TWO ACTIONS OF TORT, one to recover for the death of, and the other to recover for personal injuries to the plaintiff's intestate alleged to have been caused by his being thrown from a closed electric street car of the defendant at the corner of Windsor Street and Cambridge Street in Cambridge as he was attempting to enter the car. Writs dated May 24, 1907.
The cases were tried together before Hardy, J. The facts are stated in the opinion. At the close of the plaintiff's evidence, the presiding judge ordered verdicts for the defendant; and the plaintiff alleged exceptions.
H. T. Richardson, for the plaintiff.
H. D. McLellan, for the defendant.
Loring, J. Verdicts were ordered for the defendant in both actions at the conclusion of the plaintiff's case. The plaintiff's case or liability consisted of a statement of the plaintiff's intestate and the testimony of one eyewitness.
The statement of the plaintiff's intestate was that he was stepping on the car, that he put his feet on the car when the conductor rang the bell, and that the jerk of the car threw him on his back.
The testimony of the eyewitness was that the car had stopped, or had almost stopped, at the further side of Windsor Street, at the crossing where the car would stop, meaning where the car would stop for passengers. [Note p41-1] He further testified that the intestate put his left hand on the handle and his left foot on the step, and was reaching with his right hand when the conductor rang the bell for the car to start; that it started off at a fast speed with a jerk, and that the plaintiff's intestate was thrown off backward. He also testified that the conductor was in the
middle of the car, facing the rear, and that there were eight or ten people in the car at the time. [Note p42-1]
The eyewitness heard no bell rung for the car to stop at Windsor Street. But that is not decisive. If a street car stops, or even comes almost to a stop at the usual place where it stops to take up passengers, an invitation is extended to become a passenger.

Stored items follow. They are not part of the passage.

We ran rev-vdW-DF2//r2SCAN+rVV10 on the reaction N-H* + HfCp(NMe2)3 → N-Hf(C5H5)(NMe2)2* + HNMe2 (HfCp(NMe2)3 = (cyclopentadienyl)tris(dimethylamido)hafnium) at a full inhibitor layer of acetylacetone (enol) (bound by Hacac + NH2* → C5H7O2* + NH3; 3.4 per nm²), less one molecule per cell, on a-Si<sub>3</sub>N<sub>4</sub> slab terminated by NH<sub>2</sub> (4.3 nm⁻²) and NH (4.3 nm⁻²) (slab cell with a surface area of 1.16 nm²) (remark: not checked against measurements; from a constrained structure, not a true saddle; its edge-sharing tetrahedra may be unusually reactive; one patch of a glass that a learned potential made; the slab has a lower form) and found that its transition-state energy (relative to the separated reactants) is 1.57 eV, its activation barrier (from the adsorbed state) is 2.35 eV and its shift of the transition-state energy by the inhibitor (inhibited less uninhibited surface, each at its best site) is 1.88 eV.
When the reaction O-H* + HfCp(NMe2)3 → O-Hf(C5H5)(NMe2)2* + HNMe2 (HfCp(NMe2)3 = (cyclopentadienyl)tris(dimethylamido)hafnium) at a full inhibitor layer of butyltrihydroxysilane (bound by Si(nBu)(OH)3 + H* → SiC4H11O2* + H2O; 2.8 per nm²) on amorphous SiO<sub>2</sub> with 4.1 OH/nm² (slab cell with a surface area of 1.45 nm²) is calculated with rev-vdW-DF2//r2SCAN+rVV10 (remark: not checked against measurements; an unconfirmed saddle; one patch of a glass that a learned potential made; the slab has a lower form), the transition-state energy (relative to the separated reactants) is 0.47 eV, the activation barrier (from the adsorbed state) is 1.35 eV and the shift of the transition-state energy by the inhibitor (inhibited less uninhibited surface, each at its best site) is 1.94 eV.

First-principles data

| Compound | Space group | Method | Result |
|---|---|---|---|
| Cs4NiP2S8 | P-1, #2 | HSE06 | theoretical min. direct gap 3.19 eV; theoretical band gap including spin-orbit coupling 3.10 eV |
| TlInP2S6 | P-1 | HSE06 | theoretical min. direct gap 2.93 eV; theoretical band gap including spin-orbit coupling 2.73 eV; theoretical minimum direct band gap with spin-orbit coupling 2.89 eV |
| CaAg2ZrF8 | Pmmm, #47 | HSE06 | theoretical min. direct gap 4.59 eV; theoretical band gap including spin-orbit coupling 4.46 eV |
| Ac2PtN2 | I4/mmm, #139 | r2SCAN | theoretical min. direct gap 0.11 eV; theoretical band gap including spin-orbit coupling 0.06 eV |
| RbAuZrS3 | P2_1/m, #11 | HSE06 | theoretical min. direct gap 0.58 eV; theoretical band gap including spin-orbit coupling 0.62 eV; theoretical minimum direct band gap with spin-orbit coupling 0.65 eV |
| Rb3PuBr7 | Cm, #8 | r2SCAN+U | theoretical min. direct gap 0.93 eV; theoretical band gap including spin-orbit coupling 1.01 eV |
| Na3LiCuTeO6 | C2, #5 | HSE06 | theoretical min. direct gap 3.92 eV; theoretical band gap including spin-orbit coupling 3.83 eV |
| CsH3PO3F | P2_1/c, #14 | HSE06 | theoretical min. direct gap 8.55 eV; theoretical band gap including spin-orbit coupling 8.49 eV |
| K2MnSi3O8 | P1 | HSE06 | theoretical min. direct gap 4.04 eV |
| CeGdZn2As2O2 | P4mm | HSE06 | theoretical min. direct gap 1.50 eV |
| Cs5RbF6 | C2/m | HSE06 | theoretical min. direct gap 7.35 eV; theoretical band gap including spin-orbit coupling 7.27 eV |
| FeThF6 | I4/mmm, #139 | HSE06 | theoretical min. direct gap 4.04 eV; theoretical band gap including spin-orbit coupling 3.84 eV |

{"formula": "SnZnGe₂O₆", "sg": "#146", "xc": "N12-SX", "calculated minimum vertical band gap [eV]": 3.991}
{"formula": "wurtzite MnTe", "sg": "P63mc", "case": "+2% biaxial strain in the (10-10) plane, other dimensions held", "xc": "GGA-PBEsol", "remark": "not the ground state", "net magnetization [Bohr magnetons per atom]": 2.48}
{"formula": "MgCd₄SeTe₄", "sg": "#160", "xc": "r²SCAN", "m_e* [m0]": 0.13}
{"formula": "C₅H₄Cl₂OS₂", "sg": "#15", "xc": "SevenNet-0+D3(BJ) (machine-learned potential)", "Voigt–Reuss–Hill shear modulus [GPa]": 5.60, "Young's modulus (Voigt–Reuss–Hill average) [GPa]": 14.77, "isotropic Poisson ratio (VRH)": 0.318}
{"formula": "NbW2CN2", "sg": "Amm2", "case": "-3% uniaxial strain along [100]", "xc": "GGA-PBEsol", "cell volume per atom [Å^3/atom]": 10.2}
{"formula": "Ba₃MnSb₂O₆", "sg": "#164", "xc": "r²SCAN", "remark": "doubtful", "maximum first-shell O–neighbour separation r_max [Å]": 2.157}
{"formula": "CoNi₂In", "sg": "#119", "xc": "r²SCAN", "density ρ [g/cm3]": 9.378, "mean nearest-neighbor separation [Å]": 2.619, "unit cell dimension a [Å]": 3.704, "c [Å]": 7.513, "mean distance d_avg of the 12 nearest atoms from the Co site [Å]": 2.632}
{"formula": "ReNi₄", "sg": "#87", "xc": "optB86b-vdW", "E_form [eV/atom]": -0.07}
{"formula": "Cs₂CaMn₂Te₄", "sg": "#12", "xc": "PET-OMat-S (machine-learned potential)", "remark": "not the ground state; without LO-TO splitting", "top zone-centre optical mode [1/cm]": 209}
{"formula": "YGe3", "sg": "Cmcm", "xc": "r2SCAN+D3(BJ)-ATM", "cell volume per atom [Å^3/atom]": 20.4}
{"formula": "Fr2PtF5", "sg": "P4/mmm", "xc": "mTASK", "index of refraction n for 193 nm light": 1.696, "extinction coefficient k at 193 nm": 0.080}
{"formula": "In3GaSn4", "sg": "Cmmm", "xc": "GGA-PBEsol", "remark": "doubtful: the k-mesh, or the interpolation on it, may be too coarse", "density of states within about 0.2 eV of the Fermi energy [states/eV per atom]": 0.498}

At the PBEsol level, monoclinic F7 Sr1 Ta1 in #11 shows a total (electronic + ionic) dielectric constant of 9.5.
At the PBEsol+DMFT level, tetragonal Rh1 Ta5 in #123 ((001)-plane biaxial strain: -1%) shows a calculated bandgap energy of 0.00 eV.
At the r2SCAN level, tetragonal Ge1 Hf1 O4 in #141 shows a V/N of 11.6 Å³ per atom. Experiment gives Ge1 Hf1 O4 (I41/a) a volume of 10.34 Å³/atom (diffraction).
At the MS-PBEl level, Ti2CuAl3 in P3m1 shows an electronic DOS in a window of about ±0.2 eV centered on the Fermi energy of 0.601 states/eV per atom.
According to r2SCAN, monoclinic Ba2 Ca1 O6 W1 in #12 has a V/N of 14.8 Å³ per atom. Experiment gives Ba2 Ca1 O6 W1 (I4/m) a volume of 14.76 Å³/atom (diffraction).
At the PBEsol level, triclinic Br3 Cl1 Cs1 Cu2 Tl1 in #1 ((001)-plane biaxial strain: +1.2%) (remark: without LO-TO splitting) shows a highest-frequency Γ mode without LO–TO splitting of 364 1/cm.
According to HSE06, trigonal Cu3 Sb2 Y1 in #164 (remark: without LO-TO splitting) has a highest-frequency Γ mode without LO–TO splitting of 176 1/cm.
According to r2SCAN, cubic ordered Mg0.25Zn0.75S in #215 (remark: doubtful: two programs disagree under PBEsol) has a lowest optical phonon frequency at Γ (imaginary shown as negative) of 91.86 1/cm.
According to HSE06, cubic Ni1 Pd1 in #221 (remark: doubtful: the cell is unstable against strain in DFT) has an elastic modulus C11 of 132.2 GPa, an elastic modulus C12 of 187.3 GPa and an elastic modulus C44 of 208.4 GPa.
At the PBEsol level, monoclinic ordered Zn0.25Mg0.75Se0.25Te0.5S0.25 in #6 shows an average high-frequency dielectric constant of 5.826 and a n∞ (orientational average) of 2.414.
According to HSE06+D3, orthorhombic F1 H1 O1 in #19 (pressure: 1 GPa) has an a-axis lattice constant of 4.024 Å, a b of 4.777 Å, a lattice constant c of 5.815 Å, a density of 2.139 g/cm3, a ⟨dNN⟩ of 1.134 Å and a minimum first-shell coordination distance d_min of O of 0.992 Å.
At the r2SCAN level, Ta3CrMo2Co3Pt3 in P-1 (remark: doubtful) shows an electronic DOS in a window of about ±0.4 eV centered on the Fermi energy of 0.747 states/eV per atom, a near-EF spin polarization of 0.85 %, a G_VRH of 96.57 GPa, a Young's modulus (Voigt–Reuss–Hill average) of 250.7 GPa, a maximum zone-centre vibrational frequency of the computational cell of 256.6 1/cm and a maximum spin magnetic moment on a single atom of 2.892 Bohr magnetons.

DFT results

ceria (CeO2), Si_i defect
functional: DD-RSH-CAM
remark: a lower state may be missing; this method missed its lab check on levels
E_ZPL (hole capture, initial charge +3): 3.30 eV
reorganisation energy λ for hole capture by a centre of charge +3: 1.12 eV
⟨ħω⟩ (h⁺ capture, initial q = +3): 67 meV
lower-bound estimate of the Huang–Rhys parameter S for hole trapping in charge state +3: 16.6
classical barrier height Eb for nonradiative h⁺ capture at q = +3: 1.06 eV
PL band maximum ħω_max for radiative capture of a VBM hole in charge state +3: 2.18 eV

B-niobium pentoxide [C2/c], C_i defect
functional: HSE06
remark: a lower state may be missing; this method missed its lab check on levels
E_ZPL (hole capture, initial charge +3): 3.40 eV
reorganisation energy λ for hole capture by a centre of charge +3: 1.04 eV
⟨ħω⟩ (h⁺ capture, initial q = +3): 89 meV
lower-bound estimate of the Huang–Rhys parameter S for hole trapping in charge state +3: 11.7
classical barrier height Eb for nonradiative h⁺ capture at q = +3: 1.33 eV
PL band maximum ħω_max for radiative capture of a VBM hole in charge state +3: 2.35 eV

Al6Cu2Co (I4/mmm), P = 3 GPa; PW91; density of states within about 0.2 eV of the Fermi level: 0.417 states/eV per atom
MgHgCl4 (P-4m2); PBE+D3(BJ); density: 3.760 g/cm³; mean distance to the nearest neighbour: 2.447 Å; lattice constant a: 4.019 Å; lattice constant c: 10.03 Å; mean distance from the Mg site to its 4 nearest neighbours: 2.365 Å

Calculated properties

MS1 run on SrPd4Ag (F-43m), strontium-site calcium, 1 in 4 finished: average DOS within approximately ±0.4 eV of the Fermi level = 0.599 states/eV per atom
r2SCAN+D3(BJ)-ATM run on Pt9InSn2 (P4/mmm), neutral platinum vacancy defect (site 3 of 4), 24-atom cell finished: average DOS within approximately ±0.4 eV of the Fermi level = 0.483 states/eV per atom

Crystal  Space group  Method  Result  measured
orthorhombic NiGa3  #63  r2SCAN meta-GGA  mean atomic volume 15 Å³ per atom  -
tetragonal RbCoF5  #83  r2SCAN+U  net magnetic moment μ 0.0 μB/atom  -
monoclinic Rh2Pt  #12  DFT (PBEsol)  mean atomic volume 14 Å³ per atom  -
LiCl  P63/mmc  DFT (PBE)  ρ 1.75 g/cc; cohesive energy 3.37 eV atom⁻¹  LiCl (Fm-3m): density 2.068 g/cm³ (single crystal, 295 K), cohesive energy 165.2 kcal/mol, or 3.582 eV per atom
orthorhombic Y2BiAlO6  #36  r2SCAN meta-GGA  net magnetic moment μ 0.0 μB/atom  -
orthorhombic AgBaLaTe3  #63  HSE06 hybrid DFT  calculated band gap 1.6 eV  -
PNH3I3  Cm  optB86b-vdW  enthalpy of formation -0.2 eV atom⁻¹  -
Os2ZrSi  Fm-3m  DFT (PBE)  ρ 13.57 g/cc; cohesive energy 7.27 eV atom⁻¹  -
MgMn2Ni3Ge3  Pnma  r2SCAN meta-GGA  enthalpy of formation -0.3 eV atom⁻¹  -
hexagonal Cs2Nb3Tc3Te6  #174  r2SCAN+rVV10  ρ 6.45 g/cc; decomposition energy (negative if stable) -59 meV/atom; cohesive energy 4.77 eV atom⁻¹  -
trigonal SrRu2O6  #162  r2SCAN+rVV10  ρ 5.25 g/cc; decomposition energy (negative if stable) -38 meV/atom; cohesive energy 5.30 eV atom⁻¹  -
monoclinic MnHg7O2  #12  r2SCAN meta-GGA  cohesive energy 1.77 eV atom⁻¹; electronic density of states at the Fermi level N(E_F) 0.316 per eV per atom  -
orthorhombic Ca2PdN2  #71  HSEsol  calculated band gap 2.1 eV  -
BaNb2O6  P63/m  HSE06 hybrid DFT  calculated band gap 5.3 eV  BaNb2O6 (C2221): band gap 3.84 eV (powder, diffuse reflectance)
kieserite-type CoSeO4·H2O  -  PBEsol+DMFT at 600 K  magnetic-ion contribution to the states at the poorer edge of the DMFT gap (0 if there is no gap or a wide band sets it) 24 %; mean persistent Co moment (DMFT) 2.9 μB  -
c-Na3PSe4  -  HSEsol  calculated band gap 2.0 eV  -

Calculated properties

Ag2IrMg2 (#139) by r²SCAN → V/N 16.4 Å³/atom
Pd3Ni (#25) by r²SCAN → V/N 14.2 Å³/atom
Ti2CuSe4 (#227) by r²SCAN → V/N 20.8 Å³/atom
CuCaBaF7 (#14) by r²SCAN → V/N 13.9 Å³/atom
AmHF10B2 (#11) by r²SCAN → V/N 12.1 Å³/atom
CsNaGe2 (P21/c) by r²SCAN → V/N 32.3 Å³/atom
Mn2Bi3O7 (#8) by r2SCAN+U → V/N 14.2 Å³/atom
PdBaGe (#198) by r²SCAN → V/N 26.3 Å³/atom
V6FeIr (Pm-3) by r²SCAN → V/N 13.0 Å³/atom
Rh3FeMg2 (#123) by r²SCAN → V/N 14.3 Å³/atom
Cu2Pt2La3Ge4 (#71) by r²SCAN → V/N 20.8 Å³/atom
FeMg2CaH8 (#164) by r²SCAN → V/N 8.7 Å³/atom
vanadium diselenide (VSe2) (#166) by r2SCAN+rVV10 → V/N 21.0 Å³/atom
MnSiB2O6 (#148) by r2SCAN+U → V/N 8.7 Å³/atom
ZrBaBr6 (#12) by r2SCAN+rVV10 → V/N 34.3 Å³/atom
Ir2NiCa2 (#71) by r²SCAN → V/N 19.7 Å³/atom
Pb3Cd3Y2 (#47) by r²SCAN → V/N 25.7 Å³/atom
LiMnPO4 (Pnma) by r2SCAN+U → V/N 10.8 Å³/atom [expt.: volume 10.81 Å³/atom (diffraction)]
ThMnBr (#164) by r2SCAN+rVV10 → V/N 27.6 Å³/atom
β-Zn3(PO4)2 (P21/c) by r²SCAN → V/N 11.7 Å³/atom [expt.: Zn3(PO4)2 (C2/c): volume 12.80 Å³/atom (diffraction)]
Al5CuMo2 (#123) by r²SCAN → V/N 14.5 Å³/atom
Be2MgPuH8 (#147) by r²SCAN → V/N 9.4 Å³/atom
Zn4Sr3Ge4 (#71) by r²SCAN → V/N 22.4 Å³/atom
C11H8ClN3O (P-1) by r2SCAN+rVV10 → V/N 10.0 Å³/atom [expt.: volume 10.79 Å³/atom (298 K, diffraction)]
MnPaAsO6 (P-31c) by r2SCAN+U → V/N 12.2 Å³/atom
Sr6Ge2NF (#225) by r2SCAN+rVV10 → V/N 26.3 Å³/atom
CuSbS (#62) by r²SCAN → V/N 22.5 Å³/atom
Na2Pb2(CO3)3 (Amm2) by r²SCAN → V/N 14.1 Å³/atom
filled skutterudite Os4YP12 by r²SCAN → V/N 15.5 Å³/atom
La6P5 (C2/m) by r2SCAN+rVV10 → V/N 29.6 Å³/atom
MnSrSb2 (#129) by r2SCAN+rVV10 → V/N 27.9 Å³/atom
InPt4Sc5 (#123) by r²SCAN → V/N 18.7 Å³/atom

DFT results

## VCoSi (space group F4̄3m, no. 216)
AM05 results
frequency of the lowest Γ-point optical mode (negative values denote imaginary frequencies): 309.9 1/cm

## ScZnCoGa (space group F-43m)
HSE06 hybrid DFT results
frequency of the lowest Γ-point optical mode (negative values denote imaginary frequencies): 80.16 1/cm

Calculated properties

orthorhombic Ce2HfO6 (Immm) / revPBE (remark: doubtful: it includes the strain energy of another functional's geometry) / energy relative to the P-3m1 structure: 8.23 meV/atom
BiSe (P21/c) / PBEsol (remark: doubtful: it includes the strain energy of another functional's geometry) / energy relative to the P-3m1 structure: 131.5 meV/atom
cubic SbTe (Fm-3m), initial space group R-3m / PBE+D3(BJ) / energy relative to the P-3m1 structure: 105.3 meV/atom
Na2NiO2 (P21/m) / vdW-DF-cx / energy relative to the P-3m1 structure: -272.9 meV/atom
rhombohedral Cd2SeTe (R3m) / r2SCAN+rVV10 (remark: doubtful: it includes the strain energy of another functional's geometry) / energy relative to the P-3m1 structure: -91.36 meV/atom
hexagonal lanthanum(III) oxide (La2O3) (P6/mmm), initialized in the P321 phase / PBEsol / energy relative to the P-3m1 structure: 248.7 meV/atom
trigonal H2CdO2 (P3m1) / HSE06 (remark: doubtful: it includes the strain energy of another functional's geometry) / energy relative to the P-3m1 structure: 196.9 meV/atom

The car had not wholly stopped in Block v. Worcester, 186 Mass. 526 , and yet it was assumed that the jury could have found that the plaintiff had become a passenger. See p. 528. The same conclusion was reached in Lockwood v. Boston Elevated Railway, 200 Mass. 537 , 542, 544. The plaintiff had a right to go to the jury on the question whether he had become a passenger on the principles stated in Webster v. Fitchburg Railroad, 161 Mass. 298 , and applied in Gordon v. West End Street Railway, 175 Mass. 181 , and in Davey v. Greenfield & Turner's Falls Street Railway, 177 Mass. 106 . See also Hogner v. Boston Elevated Railway, 198 Mass. 260 ; Lockwood v. Boston Elevated Railway, 200 Mass. 537 .
We are however of opinion that the jury were not warranted in finding that the conductor was guilty of gross negligence, and for that reason the presiding judge was right in ordering a verdict for the defendant in the first action.
The plaintiff cites Gordon v. West End Street Railway, 175 Mass. 181 , as a decision that on this evidence the jury were warranted in finding gross negligence on the part of the conductor. But in that case the plaintiff's intestate was a feeble old man, seventy-four years of age, while the plaintiff's intestate in the case at bar was a strong, healthy young man about eighteen or nineteen years of age.
The exceptions in the first action must be overruled, and those in the second action sustained.
[Note p41-1] He also testified that he first saw the plaintiff's intestate standing on the crossing, that he did not see him do anything before he got on the car, and that he did not see whether he signalled or not.
[Note p42-1] The eyewitness, in response to the question, asked in cross-examination, "The conductor, so far as you could tell, didn't see Marshall at all, did he?" answered, "I believe he did."